> _Task details_
According to the excerpt on target-anchor selection, which two counters does trace2 use to distinguish the cases?

Target-anchor selection picks the first ref-group whose anchor is in
the configured list. collect_base_stratum_pack_groups only emits groups
for anchors that have packs, so this guarantees a survivor with a pack.
If no surviving anchor has any base-stratum pack of its own, no kept
pack exists whose closure could be broken, and the orphan is demoted as
before; trace2 distinguishes the cases via packs/relabeled and
packs/demoted counters.

Document the contract in stratified-gc.adoc — both the "Cross-anchor
coverage and the closed-set property" section (which now explains why
sidecar unlink is unsafe and what relabel does instead) and the "Why
surface-gc is cheap" section (which previously claimed demotion was
absorbed safely by the next geometric repack).

Add a regression test in t7901 ("shared-history anchors survive donor
demotion and surface-gc"): build sibling anchors via
setup_two_distinct_anchors, stratify, drop master from config and
delete its ref, expire reflogs (real-world parity — without this the
release@{1} branch-creation reflog pins c1 until expiration runs),
stratify-prune, then surface-gc with cruft-expiration set past now to
force immediate pruning. Without this commit c1 (the shared base)
moves to a cruft pack and is deleted; "git cat-file -e" and "git fsck
--strict" both fail. With this commit c1 stays in master's relabeled
pack and the repository remains consistent.

> _Source material_
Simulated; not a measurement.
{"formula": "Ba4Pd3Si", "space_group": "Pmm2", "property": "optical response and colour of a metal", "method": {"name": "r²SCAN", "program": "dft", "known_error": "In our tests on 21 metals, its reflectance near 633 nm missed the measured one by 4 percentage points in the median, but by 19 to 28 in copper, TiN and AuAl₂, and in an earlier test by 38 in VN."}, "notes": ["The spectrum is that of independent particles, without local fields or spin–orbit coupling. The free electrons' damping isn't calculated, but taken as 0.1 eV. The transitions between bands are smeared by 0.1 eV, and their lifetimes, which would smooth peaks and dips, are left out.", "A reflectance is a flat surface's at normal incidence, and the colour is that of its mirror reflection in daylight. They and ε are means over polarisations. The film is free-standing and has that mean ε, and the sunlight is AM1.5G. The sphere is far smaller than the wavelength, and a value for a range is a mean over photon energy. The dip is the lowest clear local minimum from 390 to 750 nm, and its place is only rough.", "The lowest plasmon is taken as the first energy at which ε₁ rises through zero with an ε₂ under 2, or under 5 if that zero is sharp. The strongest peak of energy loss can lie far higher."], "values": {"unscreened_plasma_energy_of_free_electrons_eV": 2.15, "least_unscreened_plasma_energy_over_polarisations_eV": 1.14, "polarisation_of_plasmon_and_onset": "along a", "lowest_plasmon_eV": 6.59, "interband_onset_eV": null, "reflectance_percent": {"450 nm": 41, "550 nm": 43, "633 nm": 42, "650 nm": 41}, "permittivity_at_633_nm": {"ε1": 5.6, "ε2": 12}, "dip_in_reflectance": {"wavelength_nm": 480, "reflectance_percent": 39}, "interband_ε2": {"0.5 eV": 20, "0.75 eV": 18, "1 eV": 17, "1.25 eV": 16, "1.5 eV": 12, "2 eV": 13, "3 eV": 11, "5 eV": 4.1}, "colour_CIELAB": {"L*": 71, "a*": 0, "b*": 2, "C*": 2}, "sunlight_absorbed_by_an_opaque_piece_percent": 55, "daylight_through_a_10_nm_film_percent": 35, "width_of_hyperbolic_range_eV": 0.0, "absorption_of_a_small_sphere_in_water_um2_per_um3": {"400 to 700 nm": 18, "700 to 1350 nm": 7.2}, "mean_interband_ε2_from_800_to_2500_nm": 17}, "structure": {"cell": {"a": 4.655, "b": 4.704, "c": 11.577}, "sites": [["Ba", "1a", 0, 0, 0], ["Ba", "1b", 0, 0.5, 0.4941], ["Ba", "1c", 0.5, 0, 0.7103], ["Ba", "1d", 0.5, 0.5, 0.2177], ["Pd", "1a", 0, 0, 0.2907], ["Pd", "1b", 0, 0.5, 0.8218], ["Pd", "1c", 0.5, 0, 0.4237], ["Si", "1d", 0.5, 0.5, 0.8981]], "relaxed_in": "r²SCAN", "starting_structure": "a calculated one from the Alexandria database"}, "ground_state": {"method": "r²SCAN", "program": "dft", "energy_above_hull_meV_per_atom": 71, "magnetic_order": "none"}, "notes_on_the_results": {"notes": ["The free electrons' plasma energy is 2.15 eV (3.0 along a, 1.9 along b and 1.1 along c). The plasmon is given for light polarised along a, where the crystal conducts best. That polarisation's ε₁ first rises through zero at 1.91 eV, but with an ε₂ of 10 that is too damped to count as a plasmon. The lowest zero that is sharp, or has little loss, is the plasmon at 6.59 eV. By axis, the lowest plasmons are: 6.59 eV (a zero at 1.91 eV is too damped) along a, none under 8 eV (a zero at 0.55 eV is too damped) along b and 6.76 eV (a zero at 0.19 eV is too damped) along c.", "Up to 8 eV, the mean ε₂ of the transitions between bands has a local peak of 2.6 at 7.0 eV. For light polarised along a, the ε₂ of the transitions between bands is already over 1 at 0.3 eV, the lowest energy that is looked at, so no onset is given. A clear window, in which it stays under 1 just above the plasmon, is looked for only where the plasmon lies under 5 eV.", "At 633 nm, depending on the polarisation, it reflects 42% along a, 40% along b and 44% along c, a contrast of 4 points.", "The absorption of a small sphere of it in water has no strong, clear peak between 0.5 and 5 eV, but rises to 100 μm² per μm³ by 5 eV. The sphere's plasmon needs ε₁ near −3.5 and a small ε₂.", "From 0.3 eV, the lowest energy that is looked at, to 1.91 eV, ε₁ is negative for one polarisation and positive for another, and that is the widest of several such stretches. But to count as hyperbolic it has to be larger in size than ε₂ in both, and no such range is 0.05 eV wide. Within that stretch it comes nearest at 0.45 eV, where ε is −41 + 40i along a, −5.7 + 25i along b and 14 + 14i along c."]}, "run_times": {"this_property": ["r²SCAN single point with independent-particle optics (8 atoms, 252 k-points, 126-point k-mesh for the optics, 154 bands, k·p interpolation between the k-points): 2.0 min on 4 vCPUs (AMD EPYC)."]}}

> _Solution for this task_
packs/relabeled and packs/demoted